Let's do a hypothetical answer to a hypothetical question (all of this are ball-park calculations, I do not intend to be very exact, but to have a big picture):
Your table, at the bare minimum, will have a storage requirements of:
50 000 000 000*(8 + 8 + 1 + 1 + 20*3) / 1024^4 ~ 4TB
I do not have into account the TEXT because, even if it can be inline, if it is too big it goes off-page (so funnily enough, it won't be a problem or a performance penalty unless it is selected or modified).
The secondary indexes (I do not have into account the primary key, as the data is clustered around it, but obviously, it will take even more space than just the data) will take at least:
50 000 000 000 * ( (8 + 8) + (8 + 1) + (8 + 1 + 20 *3) ) ~ 4TB
And that is being too optimistic.
As that cannot be realistically into the main memory (largest deployments of traditional SMP architectures can only integrate around 4TB, I do not consider other architectures with its own problems), a single access though primary key may require ~25 theoretical disk hits (double it for secondary keys), which with fast enough disks (a huge RAID of SSDs) and disabling large read-ahead caching to the buffer pool and other tweaks, in a single-thread read-only load: why not?
The problem is that InnoDB was designed assuming that the buffer pool being able to cache at least the most used/upper parts of the primary key, which -assuming you can select any row of the table- would create an excessive amount of traffic between the main memory and disks. With the more and more popular flash drives, some parameters of InnoDB have been tuned to allow faster and faster disk access.
In fact, in reality your biggest problem would be inserting. You probably won't be able to have such a tall table due to the increasing performance penalty of checking for uniqueness on the PK for every row inserted. That is why InnoDB works very well when the working set is mainly on the buffer pool, but not when it goes beyond that. Additionally, structures like the change buffer, transaction log etc. would be easy overloaded on insertion. You can see a big slowdown on the blue line once a threshold is surpassed:
Note: the previous image stops inserting into InnoDB when the table it reaches ~60GB.

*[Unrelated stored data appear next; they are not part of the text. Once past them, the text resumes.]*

Computed values

compound	symmetry	functional	result
MgTi₈O₁₆	P1	r2SCAN+U	elastic constant C11 249 GPa; elastic constant C12 113 GPa; elastic constant C13 118 GPa; elastic constant C22 255 GPa; elastic constant C23 100 GPa; elastic constant C33 255 GPa
ZnPO₃F	P1̄	DFT-r2SCAN	elastic constant C11 127 GPa; elastic constant C12 32.8 GPa; elastic constant C13 28.1 GPa; elastic constant C22 72.6 GPa; elastic constant C23 15.6 GPa; elastic constant C33 25.0 GPa
ZnReF₆	R3̄	DFT-r2SCAN	elastic constant C11 51.7 GPa; elastic constant C12 -1.5 GPa; elastic constant C13 29.5 GPa; elastic constant C33 80.6 GPa; elastic constant C44 41.4 GPa; elastic constant C14 -19.1 GPa
AlPO₄	C2	DFT-r2SCAN	elastic constant C44 10.3 GPa; elastic constant C55 35.8 GPa; elastic constant C66 24.5 GPa; elastic constant C15 -10.5 GPa; elastic constant C25 5.8 GPa; elastic constant C35 -4.8 GPa
MgRhPtAl	F-43m	DFT-r2SCAN	elastic constant C11 183 GPa; elastic constant C12 171 GPa; elastic constant C44 101 GPa
NbSe₃	P2₁/m	r2SCAN+rVV10	elastic constant C44 33.3 GPa; elastic constant C55 25.1 GPa; elastic constant C66 18.9 GPa; elastic constant C15 2.6 GPa; elastic constant C25 5.1 GPa; elastic constant C35 15.9 GPa
Sr₅Sn₂Bi	I4/mcm	DFT-r2SCAN	elastic constant C11 66.4 GPa; elastic constant C12 14.7 GPa; elastic constant C13 17.4 GPa; elastic constant C33 41.1 GPa; elastic constant C44 23.2 GPa; elastic constant C66 27.1 GPa
Sr₃TaO₆	P2₁/c	DFT-r2SCAN	elastic constant C11 175 GPa; elastic constant C12 86.5 GPa; elastic constant C13 72.5 GPa; elastic constant C22 177 GPa; elastic constant C23 64.6 GPa; elastic constant C33 159 GPa
La₃Sn₂O	Pnma	DFT-r2SCAN	elastic constant C44 22.6 GPa; elastic constant C55 30.9 GPa; elastic constant C66 36.5 GPa
Hf₄NbIr₃	I4/mmm	DFT-r2SCAN	elastic constant C11 311 GPa; elastic constant C12 157 GPa; elastic constant C13 136 GPa; elastic constant C33 334 GPa; elastic constant C44 73.4 GPa; elastic constant C66 64.1 GPa
Sr₄GeSe₅	I4	r2SCAN+rVV10	elastic constant C16 -12.0 GPa
C22H28N2O4	P-1	r2SCAN+rVV10	elastic constant C11 32.5 GPa; elastic constant C12 6.6 GPa; elastic constant C13 12.9 GPa; elastic constant C22 33.0 GPa; elastic constant C23 5.3 GPa; elastic constant C33 17.3 GPa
First-principles data

r²SCAN+rVV10 run on La3GeTe2 (C2/m) finished: net magnetic moment μ = 0.0 Bohr magnetons per atom
r²SCAN run on cesium titanium sulfide (Cs3TiS3) (#64) finished: net magnetic moment μ = 0.0 Bohr magnetons per atom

When calcium tetrafluoroborate [R3̄] is calculated with HSE06, the calculated band gap is 11.00 eV.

Computed values

Calculations on SrCa3Al8 (R3m, rhombohedral) with DFT-r2SCAN yield a width of hyperbolic range of 0.00 eV and a mean interband ε2 from 800 to 2500 nm of 29.
With DFT-HSE06, we obtain for Na6CaI8 (Fm-3m, cubic) a computed least direct gap of 4.88 eV, a computed band gap with spin-orbit coupling of 4.51 eV and a computed least direct gap with spin-orbit coupling of 4.51 eV.
With r2SCAN+SOC, we obtain for VRh2Zn (Pmmm) a magnetic anisotropy constant of 0.27 MJ/m³ and a magnetic anisotropy energy of 0.091 meV per magnetic atom.
Calculations on Fe7Sb10O18Br8 (P-1, triclinic) with r2SCAN+U+rVV10 yield a gap slope with pressure of -57.4 meV/GPa, a computed gap slope with log volume of 1.62 eV, a computed least direct gap slope with log volume of 1.62 eV, a log moment slope with log volume of 0.01 and a hydrostatic bulk modulus of 28.2 GPa.
With r2SCAN+rVV10, we obtain for LiBr7 (P-1, triclinic) an electron mass (along a) of 0.10 m_e, an electron mass (normal to the ab plane) of 17 m_e and an electron mass (at 4° from the normal to the ac plane) of 28 m_e.
With DFT-r2SCAN, we obtain for Y2Fe7 (R-3m, rhombohedral) a resistivity times mean free path along worst axis of 25.6 ×10⁻¹⁶ Ω m² and a spin polarisation of current of 65 %.
Calculations on alpha-Pu2O3 with DFT-r2SCAN yield a nearest neighbours (Pu–O) of 2.31 Å.
With DFT-r2SCAN, we obtain for Ba2PdIn4Ga3 (P-4m2, tetragonal) a field gradient Vzz (Ba) of -2.66 ×10²¹ V/m², a field gradient's asymmetry (Ba) of 0.63, a quadrupole coupling size (Ba) of 15.2 MHz and a highest NQR line (Ba) of 8.07 MHz.
Calculations on HfAu9 (C2/m, monoclinic) with DFT-r2SCAN yield an absorption of a small sphere in water (400 to 700 nm) of 17 μm²/μm³ and an absorption of a small sphere in water (700 to 1350 nm) of 4.1 μm²/μm³.
With DFT-HSE06, we obtain for Rb4Np3PuS8 (R-3m, rhombohedral) a computed band gap of 1.79 eV.
With r2SCAN+rVV10, we obtain for Rb5AuCl4 (I4/mmm) an electron density of states mass of 1.5 m_e, an effective density of conduction states at 300 K of 4.6e+19 per cm³, a distance to the next conduction band of 1.03 eV, a hole mass of 1.1 m_e, a hole density of states mass of 2.9 m_e and an effective density of valence states at 300 K of 1.2e+20 per cm³.
With DFT-r2SCAN, we obtain for SrFe2Ga3 (Cmcm, orthorhombic) a nearest neighbours (Fe–Ga) of 2.49 Å and a nearest neighbours (Sr–Ga) of 3.21 Å.
Calculations on CaLaCrMoO6 (Pc) with r2SCAN+U yield a shear modulus of 84.5 GPa, a Young's modulus of 220 GPa, a Poisson ratio of 0.30, a density of 5.87 g/cm³, a hydrostatic bulk modulus of 186 GPa and a universal anisotropy index of 0.34.
With DFT-r2SCAN, we obtain for the 193Ir nuclear gamma resonance (NGR) spectrum of K2IrO4 (C2/m, monoclinic) an isomer shift against Ir metal (Ir) of 1.02 mm/s.
Calculations on hexagonal OsB2 with DFT-r2SCAN yield a mean interband ε2 from 800 to 2500 nm of 25.
Calculations on MgZnCoF6 (P-31c, trigonal) with r2SCAN+U yield an elastic constant (C11) of 171 GPa, an elastic constant (C12) of 84.8 GPa, an elastic constant (C13) of 81.3 GPa, an elastic constant (C33) of 122 GPa, an elastic constant (C44) of 60.3 GPa and an elastic constant (C15) of -3.3 GPa.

At the DFT-r2SCAN level, MnScN2 (manganese scandium nitride) in C2/m shows a mean Bader basin volume V_Bader of Mn of 8.4 Å3, a mean Bader basin volume V_Bader of Sc of 8.3 Å3 and a mean Bader basin volume V_Bader of N of 12.3 Å3.

At the DFT-r2SCAN level, La3Au3Si2 (lanthanum gold silicide) in Cmcm shows a mean Bader basin volume V_Bader of La of 22.9 Å3, a mean Bader basin volume V_Bader of Au of 28.5 Å3 and a mean Bader basin volume V_Bader of Si of 22.0 Å3.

{"compound": "ZnTbPO", "space_group": "P4/nmm, No. 129", "method": "HSE", "remark": "4f levels left out", "calculated band gap Eg [eV]": 2.0}
{"compound": "ZrCa4N4", "space_group": "P-1, No. 2", "method": "HSE", "calculated band gap Eg [eV]": 2.2}
{"compound": "Nb3NaO8", "space_group": "P2_1/c, No. 14", "method": "HSE", "calculated band gap Eg [eV]": 4.6}
{"compound": "BiLa3O7", "space_group": "Cmcm, No. 63", "method": "DD-RSH-CAM with spin-orbit coupling", "calculated band gap Eg [eV]": 3.8}
{"compound": "CoBa3O5", "space_group": "I4/mcm, No. 140", "method": "HSE", "calculated band gap Eg [eV]": 2.1}
{"compound": "Hf4Ca3SrO12", "space_group": "Pm, No. 6", "method": "r²SCANh", "calculated band gap Eg [eV]": 5.9}
{"compound": "BiNbO4", "space_group": "Pbcn", "experiment": "BiNbO4 (phase not stated): band gap = 2.6 eV", "method": "HSE", "calculated band gap Eg [eV]": 3.6}
{"compound": "GaCaON", "space_group": "Pca2_1, No. 29", "method": "HSE", "calculated band gap Eg [eV]": 3.1}
{"compound": "YSb3Se6", "space_group": "P2_1/m, No. 11", "method": "HSE", "calculated band gap Eg [eV]": 1.2}
{"compound": "orthorhombic CdCu2GeS4", "experiment": "band gap = 2.05 eV (orthorhombic)", "method": "HSE", "calculated band gap Eg [eV]": 1.7}
{"compound": "PN5S3F2", "space_group": "R3m", "method": "r²SCAN+rVV10", "calculated band gap Eg [eV]": 2.7}
{"compound": "Ag2P3", "space_group": "C2/m, No. 12", "method": "DD-r²SCANH with spin-orbit coupling", "calculated band gap Eg [eV]": 1.0}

Computed values

Q: What does HSE12 give for a Sb substitutional on Te (6-fold site) in SnRb<sub>2</sub>Te<sub>5</sub> (No. 69) (sublattice concentration 1/20)?
A: The computed widest gap near the Fermi level is 0.940 eV, the computed gap between filled and empty levels is 0.940 eV, the net spin moment of the cell is 1 μB and the largest spin moment on one atom is 0.463 μB.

In a nutshell, InnoDB is not designed for that kind of operations. Solutions? Splitting the table is usually the number one call- specially because partitions tend not to be access with equal frequency. Compression could help with lower storage requirement, but it may change the bottleneck to the CPU on inserting, and it may make things worse regarding caching.
Probably the best option would be to go for a different engine, which works well for lots of rows that is disk-bound. TokuDB is one of the engines that has been heard a lot lately that tries to cover that market gap, and has some interesting benchmarks.